Hundreds of U.S. Marines will begin receiving advanced training in the use of unmanned aerial vehicles before deploying to the war zone.
Combined, about 480 officers and enlisted Marines will attend schoolhouses at Camp Lejeune, N.C., and Camp Pendleton, Calif., each year to learn how to operate and maintain the Corps’ smallest UAVs, according to Marine officials. The school at Camp Lejeune, called Training and Logistics Support Activity, began enrolling students in mid-July.
While operators of larger UAVs have their own military occupational specialties and belong to units dedicated to that purpose, Marines using the smallest UAVs have received training on a catch-as-catch-can basis.
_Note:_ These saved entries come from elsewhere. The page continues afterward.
Calculated properties

Mo$_3$VSe$_3$Te$_5$ (P3m1), Ga$_\text{Mo}$ (site 2 of 3), 1 out of 9 / optB88-vdW / density of states N(E) averaged over approximately E$_F$ ± 0.4 eV: 0.367 states/eV per atom / near-E$_F$ spin polarization: -3.48 % / total magnetic moment per cell: 2.762 μ_B / largest local magnetic moment (spin contribution): 1.144 μ_B
Y$_8$Si$_3$PTe$_4$ (R$\bar{3}$m) / hybrid DFT (HSE06) / density of states N(E) averaged over approximately E$_F$ ± 0.4 eV: 0.173 states/eV per atom
Hf$_3$Zr$_2$C$_2$N$_3$ (C2/m), Ti$_\text{Zr}$, 1 out of 6 / HSEsol+SOC / density of states N(E) averaged over approximately E$_F$ ± 0.4 eV: 0.194 states/eV per atom
intermetallic TiAl$_3$ (I4/mmm), Ta$_\text{Al}$ (site 5 of 5), dopant: Ta, 4.17% / DFT (PBEsol) / density of states N(E) averaged over approximately E$_F$ ± 0.4 eV: 0.425 states/eV per atom
MoN (molybdenum nitride) (P3m1), Sc$_\text{Mo}$, 1 out of 18 / OFR2 / density of states N(E) averaged over approximately E$_F$ ± 0.4 eV: 0.529 states/eV per atom
BaCo2N2 (I4/mcm) / DFT (PBEsol) / density of states N(E) averaged over approximately E$_F$ ± 0.4 eV: 0.287 states/eV per atom
ordered PtSe$_{1.6}$Te$_{0.4}$ (P$\bar{3}$m1) / WC / density of states N(E) averaged over approximately E$_F$ ± 0.4 eV: 0.318 states/eV per atom
HfSnS$_3$Te (Cm) / r²SCAN+D3(BJ)-ATM / density of states N(E) averaged over approximately E$_F$ ± 0.4 eV: 0.075 states/eV per atom
Sr$_8$In$_2$P (strontium indium phosphide) (P$\bar{1}$) / DFT (r2SCAN) / density of states N(E) averaged over approximately E$_F$ ± 0.4 eV: 0.780 states/eV per atom
intermetallic Cu$_2$Al$_5$ (R$\bar{3}$m), Al$_\text{Cu}^{0}$, 49-atom supercell / r²SCAN+rVV10 / density of states N(E) averaged over approximately E$_F$ ± 0.4 eV: 0.330 states/eV per atom
α-TiAu, Bi$_\text{Au}$, dopant: Bi, 12.5% / hybrid DFT (HSE06) / density of states N(E) averaged over approximately E$_F$ ± 0.4 eV: 0.396 states/eV per atom
Pt7Cu (Fm-3m), Mg substituting for Pt (next to 2 Cu and 10 Pt), 1 in 28 / hybrid DFT (HSE06) / density of states N(E) averaged over approximately E$_F$ ± 0.4 eV: 0.743 states/eV per atom
La$_2$Au$_3$Al$_4$Ge (lanthanum gold aluminum germanide) (C222), Si$_\text{Al}$ (site 3 of 3), 1 out of 12 / r²SCAN+SOC / density of states N(E) averaged over approximately E$_F$ ± 0.4 eV: 0.361 states/eV per atom
intermetallic ZrTiV$_3$Ir (R3m) / optB88-vdW / density of states N(E) averaged over approximately E$_F$ ± 0.4 eV: 0.884 states/eV per atom
La4Te7 (Cmm2), neutral La vacancy, 33-atom cell / DFT (r2SCAN) / density of states N(E) averaged over approximately E$_F$ ± 0.4 eV: 0.286 states/eV per atom
Cr$_2$B (chromium boride) (I4/mcm), Fe$_\text{Cr}$, 1 out of 16 / DFT (r2SCAN) / density of states N(E) averaged over approximately E$_F$ ± 0.4 eV: 0.751 states/eV per atom
intermetallic Y$_5$LuRu$_4$Ni$_2$ (I4/mmm) / hybrid DFT (HSE06) / density of states N(E) averaged over approximately E$_F$ ± 0.4 eV: 0.367 states/eV per atom / ΔE$_{mix}$ vs. P4/mmm Y$_3$Ru$_2$Ni and P4/mmm Lu$_3$Ru$_2$Ni: 0.543 meV per atom
intermetallic HfTaAl$_4$ (F$\bar{4}$3m), Zr$_\text{Hf}$, 1 out of 4 / DFT-LDA / density of states N(E) averaged over approximately E$_F$ ± 0.4 eV: 0.463 states/eV per atom
ordered Ba$_{2.5}$Sr$_{0.5}$Mg$_2$ (P4/mmm), Sn$_\text{Mg}$ (site 1 of 2), 1 out of 16 / DFT (PBEsol) / density of states N(E) averaged over approximately E$_F$ ± 0.4 eV: 1.073 states/eV per atom
Pt3CuAl2 (P4/mmm), Zn substituting for Cu, 1 in 4 / DFT-LDA / density of states N(E) averaged over approximately E$_F$ ± 0.4 eV: 0.311 states/eV per atom
InCuSb (indium copper antimonide) (F$\bar{4}$3m) / DFT-LDA (remark: doubtful) / density of states N(E) averaged over approximately E$_F$ ± 0.4 eV: 0.491 states/eV per atom
intermetallic V$_6$PtNi (Pm$\bar{3}$) / DFT (r2SCAN) / density of states N(E) averaged over approximately E$_F$ ± 0.4 eV: 1.185 states/eV per atom
intermetallic Mg$_{14}$ZnGa (P$\bar{6}$m2), V$_\text{Mg}^{0}$ (next to 12 Mg), 48-atom supercell / HISS (remark: doubtful) / density of states N(E) averaged over approximately E$_F$ ± 0.4 eV: 0.299 states/eV per atom
PdAu (C2/m) / DFT (PBEsol) (remark: doubtful: the average over energy may be far from the value at the Fermi level itself, and can even change the other way) / density of states N(E) averaged over approximately E$_F$ ± 0.4 eV: 0.977 states/eV per atom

“The training activity [at Camp Lejeune] will primarily support Marines from II Marine Expeditionary Force” and Marine Corps Forces Special Operations Command, according to Jim Rector, the Navy and Marine Corps Small Tactical UAS program manager. “The typical class is comprised of company grade officers and staff noncommissioned officers and below.”
That means even second lieutenants and junior-enlisted infantry Marines will get training, providing them an opportunity to learn how to plan and execute UAV missions before heading downrange. The school also supports other services, including Naval Special Warfare units. And if training requirements arise downrange or at stateside installations, the schools will deploy Mobile Training Teams, bringing a standard UAV curriculum to Marines throughout the fleet.
The Camp Pendleton school will begin training West Coast units before the end of the year.
UAVs, heavily used during the wars in Iraq and Afghanistan to gather intelligence, survey the battlefield and strike enemy targets, are gaining wider use among dismounted troops with the introduction of micro aircraft that weigh just a few pounds and can fit into a pack.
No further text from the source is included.